[Opening Selected excerpt section]
Output is silent / silence_rendered=1

If Silence_threshold is set to a value lower than the best match score, the engine renders silence. This is intentional – it prevents bad matches from being returned. Lower the threshold (e.g., to 2.0) to always render, or tune your descriptor weights to achieve scores below your desired threshold.

Frame‑based output has clicks / amplitude bumps

The overlap‑add renderer applies Hann windowing and OLA normalisation. If you hear clicks, try increasing Frame_size_ms (e.g., to 200 ms) or adjusting Hop_size_ms. The default 75 ms hop (75 % overlap) is COLA‑compliant for a Hann window.

Harmonic contribution scoring

This is an Orchidea‑inspired metric that measures how well a corpus note’s harmonic series covers the target’s detected partials. It works without explicit F0 matching – a note an octave above the target still gets a moderate score (≈0.5), while a semitone‑off note scores near 1.0. This allows retrieval that respects harmonic content without strict pitch constraints.

Speech mode

When enabled (via preset or Speech_mode parameter), the harmonic weight is zeroed, MFCC and specenv weights are boosted, and the silence threshold is raised. This prevents the engine from trying to match speech with orchestral harmonic series (which would produce high scores and trigger the silence gate).
[Closing Selected excerpt section]
**Task directions:** According to the excerpt on silent output, clicks and scoring, which kind of windowing does the overlap‑add renderer apply?
[Opening Dataset entries section]
Relaxed structures: C4N5S3

Hydrostatic pressure was applied to C4N5S3. The atoms and the lattice relaxed at each pressure.

C4N5S3 (P-1), relaxed in LDA (CP2K):
{"group": "P-1", "cell": {"a": 4.068, "b": 8.184, "c": 9.658, "alpha": 68.55, "beta": 88.92, "gamma": 84.97}, "sites": [["C", "2i", 0.1892, 0.7886, 0.6677], ["C", "2i", 0.3159, 0.6577, 0.8043], ["C", "2i", 0.413, 0.1394, 0.1498], ["C", "2i", 0.4545, 0.9924, 0.7137], ["N", "2i", 0.0343, 0.4965, 0.3157], ["N", "2i", 0.217, 0.076, 0.0759], ["N", "2i", 0.2547, 0.9555, 0.6222], ["N", "2i", 0.4478, 0.8479, 0.3113], ["N", "2i", 0.4847, 0.3084, 0.1045], ["S", "2i", 0.0528, 0.2937, 0.4318], ["S", "2i", 0.1809, 0.4533, 0.8363], ["S", "2i", 0.2111, 0.8653, 0.1725]]}

C4N5S3 (P-1), at 4 GPa, relaxed in LDA (CP2K):
{"group": "P-1", "cell": {"a": 3.867, "b": 7.91, "c": 9.267, "alpha": 69.71, "beta": 86.93, "gamma": 82.47}, "sites": [["C", "2i", 0.1934, 0.785, 0.6633], ["C", "2i", 0.3167, 0.6524, 0.8049], ["C", "2i", 0.4062, 0.1406, 0.1478], ["C", "2i", 0.4604, 0.9935, 0.7115], ["N", "2i", 0.0339, 0.5038, 0.321], ["N", "2i", 0.206, 0.0758, 0.072], ["N", "2i", 0.2585, 0.9558, 0.6168], ["N", "2i", 0.4396, 0.8436, 0.3138], ["N", "2i", 0.4828, 0.3124, 0.1001], ["S", "2i", 0.0426, 0.299, 0.4425], ["S", "2i", 0.1746, 0.4453, 0.8388], ["S", "2i", 0.2017, 0.8599, 0.1701]]}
[Closing Dataset entries section]
**Task answer:** Hann windowing